Enhancing compressive and flexural strength prediction in high-performance concrete through integrated histogram gradient boosting and multiple optimization algorithms via an ensemble approach

Compressive and flexural strengths (CS and FS) constitute a vital parameter in designing various concrete structures, including rigid pavements, beams, and bridges, holding significant importance in ensuring their structural integrity and performance. The prevailing industry standard for concrete evaluation, the compressive strength test, is favored for its procedural simplicity.
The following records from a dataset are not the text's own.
Relaxed crystal structures

ZrTi15S32 (R-3m), relaxed in r2SCANh:
{"group": "R-3m", "cell": {"a": 13.891, "c": 17.182}, "sites": [["Zr", "3a", 0, 0, 0], ["Ti", "9e", 0.5, 0, 0], ["Ti", "18g", 0.2494, 0, 0.5], ["Ti", "18h", 0.0836, 0.9164, 0.1699], ["S", "6c", 0, 0, 0.2488], ["S", "18h", 0.0836, 0.9164, 0.9095], ["S", "18h", 0.0854, 0.9146, 0.4181], ["S", "18h", 0.1661, 0.8339, 0.0882], ["S", "36i", 0.0047, 0.2534, 0.25]]}

Ti15TaS32 (R-3m), relaxed in r2SCANh:
{"group": "R-3m", "cell": {"a": 13.873, "c": 16.989}, "sites": [["Ti", "9d", 0.5, 0, 0.5], ["Ti", "18f", 0.2488, 0, 0], ["Ti", "18h", 0.0845, 0.9155, 0.6687], ["Ta", "3b", 0, 0, 0.5], ["S", "6c", 0, 0, 0.2535], ["S", "18h", 0.0821, 0.9179, 0.4156], ["S", "18h", 0.0852, 0.9148, 0.9175], ["S", "18h", 0.1666, 0.8334, 0.5866], ["S", "36i", 0.004, 0.2522, 0.7491]]}

Ti15SbS32 (R-3m), relaxed in r2SCAN:
{"group": "R-3m", "cell": {"a": 13.892, "c": 17.239}, "sites": [["Ti", "9d", 0.5, 0, 0.5], ["Ti", "18f", 0.2488, 0, 0], ["Ti", "18h", 0.0841, 0.9159, 0.6737], ["Sb", "3b", 0, 0, 0.5], ["S", "6c", 0, 0, 0.2484], ["S", "18h", 0.0829, 0.9171, 0.4087], ["S", "18h", 0.0853, 0.9147, 0.918], ["S", "18h", 0.1655, 0.8345, 0.5889], ["S", "36i", 0.0035, 0.2537, 0.7507]]}

Ti15MoS32 (R-3m), no spin, relaxed in r2SCANh:
{"group": "R-3m", "cell": {"a": 13.878, "c": 16.851}, "sites": [["Ti", "9d", 0.5, 0, 0.5], ["Ti", "18f", 0.25, 0, 0], ["Ti", "18h", 0.0837, 0.9163, 0.665], ["Mo", "3b", 0, 0, 0.5], ["S", "6c", 0, 0, 0.2551], ["S", "18h", 0.0819, 0.9181, 0.4171], ["S", "18h", 0.0852, 0.9148, 0.9176], ["S", "18h", 0.1664, 0.8336, 0.0817], ["S", "36i", 0.0039, 0.2518, 0.7486]]}

Ti15WS32 (R-3m), no spin, relaxed in r2SCANh:
{"group": "R-3m", "cell": {"a": 13.88, "c": 16.857}, "sites": [["Ti", "9d", 0.5, 0, 0.5], ["Ti", "18f", 0.2497, 0, 0], ["Ti", "18h", 0.0842, 0.9158, 0.6661], ["W", "3b", 0, 0, 0.5], ["S", "6c", 0, 0, 0.2548], ["S", "18h", 0.0816, 0.9184, 0.4177], ["S", "18h", 0.0852, 0.9148, 0.9175], ["S", "18h", 0.1664, 0.8336, 0.0814], ["S", "36i", 0.0038, 0.2518, 0.7486]]}

Ti15NbS32 (R-3m), relaxed in r2SCANh:
{"group": "R-3m", "cell": {"a": 13.873, "c": 16.988}, "sites": [["Ti", "9d", 0.5, 0, 0.5], ["Ti", "18f", 0.249, 0, 0], ["Ti", "18h", 0.0844, 0.9156, 0.6684], ["Nb", "3b", 0, 0, 0.5], ["S", "6c", 0, 0, 0.2535], ["S", "18h", 0.0823, 0.9177, 0.4151], ["S", "18h", 0.0852, 0.9148, 0.9175], ["S", "18h", 0.1666, 0.8334, 0.5865], ["S", "36i", 0.004, 0.2522, 0.7491]]}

However, the estimation of CS and FS, especially for High-Performance Concrete (HPC), remains challenging due to material variability, mix complexity, curing conditions, and testing variations, necessitating advanced modeling approaches for accuracy. In response to this, the present research advocates the integration of Histogram Gradient Boosting (HGB) with Reptile Search Optimization (RSO), Arithmetic Optimization Algorithm (AOA), Sooty Tern Optimization Algorithm (STOA), Leader Harris hawks optimization (LHHO) and an ensemble of 4 optimizers to elevate the precision of such assessments. The results of this study reveal that among the various prediction models under examination, the HGB+RSA (HGRS) outperforms all other models, boasting the highest R2 value of 0.9914, and HGB+AOA (HGAO) is the second-best model with an R2 of 0.9846. When shifting the focus to FS estimation, the hybrid HGRS model shines with exceptional performance, displaying optimized R2 and RMSE values of 0.9922 and 0.2447, respectively. This underscores the effectiveness of the optimized Histogram Gradient Boosting with RSO in predicting CS and FS values for HPC. Interestingly, the study suggests that employing an ensemble of 4 selected optimizers developed reliable models with R2 of higher than 98% compatible with data exchange.